In 2024, merchants outlined the most typical types of fraud they experienced including:

  • Wardrobing or wearing and returning items (60% of retailers report this issue)
  • Gift card fraud through fraudulent tender (55%)
  • Return of stolen merchandise (48%)
  • Counterfeit receipt returns (48%)
  • Bracketing – buying multiple items with intent to return (47%)
  • Employee – collusive employees assist in fraudulent returns (39%)

The Customer Experience Connundrum

Retailers find themselves walking a tightrope between fraud and customer satisfaction. The report advises that while 84% of retail executives have tightened return policies to combat fraud, those changes are having unintended consequences.

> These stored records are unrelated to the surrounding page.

Calculated properties

1. Pt2La2O5 [P4_2/m, no. 84]: r2SCAN shear modulus 58.4 GPa, Young's modulus 155 GPa, Poisson ratio 0.33, density 9.73 g/cm³, hydrostatic bulk modulus 148 GPa, universal anisotropy index 0.25
2. Cs2CeCl6 [P-3m1]: r2SCAN+rVV10 shifted to the HSE06 gap refractive index at long wavelengths 1.80, electronic permittivity 3.22, refractive index at 589 nm 1.86, birefringence at long wavelengths 0.030, birefringence at 589 nm 0.036, Abbe number 15
3. Cu3Ag [C2/m]: r2SCAN reflectance (450 nm) 57 %, reflectance (550 nm) 67 %, reflectance (633 nm) 76 %, reflectance (650 nm) 79 %
4. Mg5GaSn6 [Cmmm]: r2SCAN interband ε2 (3 eV) 13, interband ε2 (5 eV) 2.2
5. LiNaB4O7 [Fdd2, no. 43]: r2SCAN energy of formation -2.57 eV/atom
6. V6PdAs [Pm-3]: r2SCAN volume 13.5 Å³/atom
7. Ni9V2As [P4/mmm, no. 123]: r2SCAN bulk modulus 218 GPa
8. SnHfSe4 [C2/m, no. 12]: r2SCAN+rVV10 interband onset 0.78 eV, sunlight absorbed by an opaque piece 68 %, daylight through a 10 nm film 48 %, width of hyperbolic range 0.00 eV, mean interband ε2 from 800 to 2500 nm 2.7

Calculated properties

r2SCANh run on Cu18Sc17MoO36 (P-3m1) (remark: the magnetic order is undecided) finished: magnetization M = 0.0 μB per atom
r2SCAN, against HSE06's band edges run on ordered Mg₀.₇₅Hg₀.₂₅S (#215), Bi-on-S substitution (Bi_S) finished: defect emission peak energy = 1.64 eV, classical energy barrier to non-radiative capture at the defect = 1.40 eV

Computed values

| Compound | Space group | Functional | Modulus of elasticity in shear [GPa] | E-modulus [GPa] |
|---|---|---|---|---|
| monoclinic Zn3IrSr3 | #12 | r2SCAN+rVV10 | 17 | 44 |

Computed values

r2SCAN run on Gd2WO6 in P2_12_12_1, no. 19, cobalt interstitial finished: binding energy (BE) of one additional Co atom = -2.61 eV, relaxation volume Ω_rel of an interstitial cobalt atom = 5.6 Å³, change in total magnetic moment of the cell on adding one Co atom = 1 μB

With r²SCAN+U, we obtain for MgFeTi4O10 (Amm2) (at T = 300 K) an intragranular κ_lat along the a axis (grain size 100 nm) of 4.2 W/mK, a κL ∥ b (within one 100 nm grain) of 5.5 W/mK and a lattice contribution to the thermal conductivity along c within one grain of size 100 nm of 4.5 W/mK. With r²SCAN+U, we obtain for Sr2Cr3O8 (P-1) (at T = 600 K) an intragranular κ_lat along the a axis (grain size 100 nm) of 3.4 W/mK, a κL ∥ b (within one 100 nm grain) of 3.0 W/mK and a lattice contribution to the thermal conductivity along c within one grain of size 100 nm of 2.5 W/mK. With r2SCAN, we obtain for NaGeNbO5 (P2_1/c) (at T = 300 K) an intragranular κ_lat along the a axis (grain size 100 nm) of 1.8 W/mK, a κL ∥ b (within one 100 nm grain) of 1.9 W/mK and a lattice contribution to the thermal conductivity along c within one grain of size 100 nm of 1.9 W/mK. Calculations on CsLuS2 (P6_3/mmc) (at T = 300 K) with r²SCAN+rVV10 yield an intragranular κ_lat along the a axis (grain size 100 nm) of 3.6 W/mK, a κL ∥ b (within one 100 nm grain) of 3.6 W/mK and a lattice contribution to the thermal conductivity along c within one grain of size 100 nm of 1.8 W/mK. With r²SCAN+rVV10, we obtain for TaS3 (C2/m) (at T = 300 K) (remark: metallic, and in good metals electrons carry most of the heat; the lattice part leaves out scattering by electrons, so may be too high) an intragranular κ_lat along the a axis (grain size 100 nm) of 0.63 W/mK, a κL ∥ b (within one 100 nm grain) of 12 W/mK and a lattice contribution to the thermal conductivity along c within one grain of size 100 nm of 1.7 W/mK. With r²SCAN+U, we obtain for AgPdCrO4 (Imma) (at T = 300 K) an intragranular κ_lat along the a axis (grain size 100 nm) of 4.9 W/mK, a κL ∥ b (within one 100 nm grain) of 5.5 W/mK and a lattice contribution to the thermal conductivity along c within one grain of size 100 nm of 4.0 W/mK. With r²SCAN+rVV10, we obtain for In2GeS (I-42d) (at T = 600 K) an intragranular κ_lat along the a axis (grain size 100 nm) of 2.2 W/mK, a κL ∥ b (within one 100 nm grain) of 2.2 W/mK and a lattice contribution to the thermal conductivity along c within one grain of size 100 nm of 2.1 W/mK. With r2SCAN, we obtain for Ba2Cu(BO3)2 (C2/m) (at T = 300 K) an intragranular κ_lat along the a axis (grain size 100 nm) of 1.5 W/mK, a κL ∥ b (within one 100 nm grain) of 4.1 W/mK and a lattice contribution to the thermal conductivity along c within one grain of size 100 nm of 2.1 W/mK. With r²SCAN+rVV10, we obtain for SrCa2Sb2 (P-3m1) (at T = 300 K) an intragranular κ_lat along the a axis (grain size 100 nm) of 2.0 W/mK, a κL ∥ b (within one 100 nm grain) of 2.0 W/mK and a lattice contribution to the thermal conductivity along c within one grain of size 100 nm of 2.4 W/mK. Calculations on Gadox (Gd2O2S) (at T = 300 K) with r2SCAN yield an intragranular κ_lat along the a axis (grain size 100 nm) of 9.3 W/mK, a κL ∥ b (within one 100 nm grain) of 9.3 W/mK and a lattice contribution to the thermal conductivity along c within one grain of size 100 nm of 4.8 W/mK. With r2SCAN, we obtain for Sc4OsCl4 (C2/c) (at T = 600 K) an intragranular κ_lat along the a axis (grain size 100 nm) of 0.87 W/mK, a κL ∥ b (within one 100 nm grain) of 0.88 W/mK and a lattice contribution to the thermal conductivity along c within one grain of size 100 nm of 2.1 W/mK. Calculations on Rb2PoSe4 (C2/m) (at 300 K) with r²SCAN+rVV10 yield an intragranular κ_lat along the a axis (grain size 100 nm) of 0.84 W/mK, a κL ∥ b (within one 100 nm grain) of 0.70 W/mK and a lattice contribution to the thermal conductivity along c within one grain of size 100 nm of 1.1 W/mK. With r²SCAN+rVV10, we obtain for Ca2TeSe (R-3m) (at T = 300 K) an intragranular κ_lat along the a axis (grain size 100 nm) of 4.4 W/mK, a κL ∥ b (within one 100 nm grain) of 4.4 W/mK and a lattice contribution to the thermal conductivity along c within one grain of size 100 nm of 4.2 W/mK. With r2SCAN, we obtain for Sr2CaO3 (P-3m1) (at T = 300 K) an intragranular κ_lat along the a axis (grain size 100 nm) of 5.3 W/mK, a κL ∥ b (within one 100 nm grain) of 5.3 W/mK and a lattice contribution to the thermal conductivity along c within one grain of size 100 nm of 4.2 W/mK. Calculations on UO2(OH)2 (Cmce) (at T = 300 K) with r²SCAN+rVV10 yield an intragranular κ_lat along the a axis (grain size 100 nm) of 6.5 W/mK, a κL ∥ b (within one 100 nm grain) of 3.5 W/mK and a lattice contribution to the thermal conductivity along c within one grain of size 100 nm of 5.2 W/mK. With r2SCAN, we obtain for CaMg2F6 (C2/m) (at T = 600 K) an intragranular κ_lat along the a axis (grain size 100 nm) of 2.1 W/mK, a κL ∥ b (within one 100 nm grain) of 3.1 W/mK and a lattice contribution to the thermal conductivity along c within one grain of size 100 nm of 2.1 W/mK. With r2SCAN, we obtain for Ba7Cl2F12 (P-6) (at T = 300 K) an intragranular κ_lat along the a axis (grain size 100 nm) of 0.86 W/mK, a κL ∥ b (within one 100 nm grain) of 0.86 W/mK and a lattice contribution to the thermal conductivity along c within one grain of size 100 nm of 1.1 W/mK. Calculations on cotunnite HfO2 (at T = 600 K) with r2SCAN yield an intragranular κ_lat along the a axis (grain size 100 nm) of 3.6 W/mK, a κL ∥ b (within one 100 nm grain) of 4.3 W/mK and a lattice contribution to the thermal conductivity along c within one grain of size 100 nm of 3.0 W/mK. With r2SCAN, we obtain for AlTaO4 (I4_1/a) (at T = 600 K) an intragranular κ_lat along the a axis (grain size 100 nm) of 4.0 W/mK, a κL ∥ b (within one 100 nm grain) of 4.0 W/mK and a lattice contribution to the thermal conductivity along c within one grain of size 100 nm of 3.8 W/mK. With r2SCAN, we obtain for ZnAl2Se2S2 (C2) (at T = 600 K) an intragranular κ_lat along the a axis (grain size 100 nm) of 2.6 W/mK, a κL ∥ b (within one 100 nm grain) of 3.0 W/mK and a lattice contribution to the thermal conductivity along c within one grain of size 100 nm of 2.8 W/mK. Calculations on infinite-layer SrFeO2 (at T = 300 K) with r²SCAN+U yield an intragranular κ_lat along the a axis (grain size 100 nm) of 6.5 W/mK, a κL ∥ b (within one 100 nm grain) of 6.5 W/mK and a lattice contribution to the thermal conductivity along c within one grain of size 100 nm of 4.1 W/mK. With r²SCAN+rVV10, we obtain for Ag2In2Te3Se (C2) (at T = 300 K) an intragranular κ_lat along the a axis (grain size 100 nm) of 0.75 W/mK, a κL ∥ b (within one 100 nm grain) of 0.72 W/mK and a lattice contribution to the thermal conductivity along c within one grain of size 100 nm of 0.72 W/mK. With r2SCAN, we obtain for RbCuO (I4/mmm) (at T = 300 K) an intragranular κ_lat along the a axis (grain size 100 nm) of 1.5 W/mK, a κL ∥ b (within one 100 nm grain) of 1.5 W/mK and a lattice contribution to the thermal conductivity along c within one grain of size 100 nm of 1.6 W/mK. Calculations on BaDyFe4O7 (P1) (at T = 300 K) with r²SCAN+U yield an intragranular κ_lat along the a axis (grain size 100 nm) of 0.93 W/mK, a κL ∥ b (within one 100 nm grain) of 1.3 W/mK and a lattice contribution to the thermal conductivity along c within one grain of size 100 nm of 1.1 W/mK. Calculations on CuNi2TeO6 (P1) (at T = 600 K) with r²SCAN+U yield an intragranular κ_lat along the a axis (grain size 100 nm) of 3.3 W/mK, a κL ∥ b (within one 100 nm grain) of 3.0 W/mK and a lattice contribution to the thermal conductivity along c within one grain of size 100 nm of 3.1 W/mK. With r²SCAN+U, we obtain for BaCo2Si2O7 (C2/c) (at T = 300 K) an intragranular κ_lat along the a axis (grain size 100 nm) of 1.1 W/mK, a κL ∥ b (within one 100 nm grain) of 1.5 W/mK and a lattice contribution to the thermal conductivity along c within one grain of size 100 nm of 1.5 W/mK. Calculations on CoGe (Pnma) (at T = 300 K) with r2SCAN yield an intragranular κ_lat along the a axis (grain size 100 nm) of 14 W/mK, a κL ∥ b (within one 100 nm grain) of 9.5 W/mK and a lattice contribution to the thermal conductivity along c within one grain of size 100 nm of 9.5 W/mK. Calculations on Ba2IrO5 (Pnma) (at T = 600 K) with r2SCAN yield an intragranular κ_lat along the a axis (grain size 100 nm) of 0.76 W/mK, a κL ∥ b (within one 100 nm grain) of 1.3 W/mK and a lattice contribution to the thermal conductivity along c within one grain of size 100 nm of 0.68 W/mK. With r²SCAN+rVV10, we obtain for ThCl4 (I41/a) (at 300 K) an intragranular κ_lat along the a axis (grain size 100 nm) of 0.98 W/mK, a κL ∥ b (within one 100 nm grain) of 0.98 W/mK and a lattice contribution to the thermal conductivity along c within one grain of size 100 nm of 1.9 W/mK. With r2SCAN, we obtain for CdZn4Se5 (R3m) (at 300 K) an intragranular κ_lat along the a axis (grain size 100 nm) of 4.9 W/mK, a κL ∥ b (within one 100 nm grain) of 4.9 W/mK and a lattice contribution to the thermal conductivity along c within one grain of size 100 nm of 2.1 W/mK. Calculations on NiCoFeO4 (Imma) (at 300 K) with r²SCAN+U yield an intragranular κ_lat along the a axis (grain size 100 nm) of 18 W/mK, a κL ∥ b (within one 100 nm grain) of 16 W/mK and a lattice contribution to the thermal conductivity along c within one grain of size 100 nm of 15 W/mK. With r2SCAN, we obtain for GdY3V4O16 (C222) (at T = 300 K) an intragranular κ_lat along the a axis (grain size 100 nm) of 6.0 W/mK, a κL ∥ b (within one 100 nm grain) of 4.2 W/mK and a lattice contribution to the thermal conductivity along c within one grain of size 100 nm of 4.2 W/mK.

55% of consumers have decided against purchasing from retailers with restrictive return policies, and 31% have completely stopped shopping at certain stores due to negative return experiences.

“It’s clear why retailers want to limit bad actors that exhibit fraudulent and abusive returns behavior, but the reality is that they are finding stricter returns policies are not reducing the returns fraud they face,” said Michael Osborne, chief executive officer of Appriss Retail. He said this in a statement to Fairchild Media earlier this week.

According to Appriss, those methods that retailers are employing include requiring receipts, limiting returns windows, manually monitoring high risk transactions and realtime alerting technology.

Appriss indicated that policy changes are not having an impact because they are subject to human error and biases.

What Retailers Can Do To Prevent Fraud

The report outlines several strategic approaches that retailers can take to curb their fraud.

They include a few good recommendations.

  1. Implement sophisticated return authorization systems that can detect patterns of abuse while maintaining customer service levels.
  2. Develop omnichannel visibility to track return behavior across all purchasing and return channels.
  3. Train staff to identify and handle potential fraud without compromising the customer experience.
  4. Consider establishing dedicated return management roles – currently, responsibility is fragmented across operations (45%), finance/loss prevention (25%), digital (21%), and merchandising (9%).

“Returns can no longer be thought of as part of doing business,” the Appriss report concludes. With $685 billion in total returns and $103 billion lost to fraud, retailers must find innovative ways to protect their bottom line while preserving the customer experience that drives long-term success.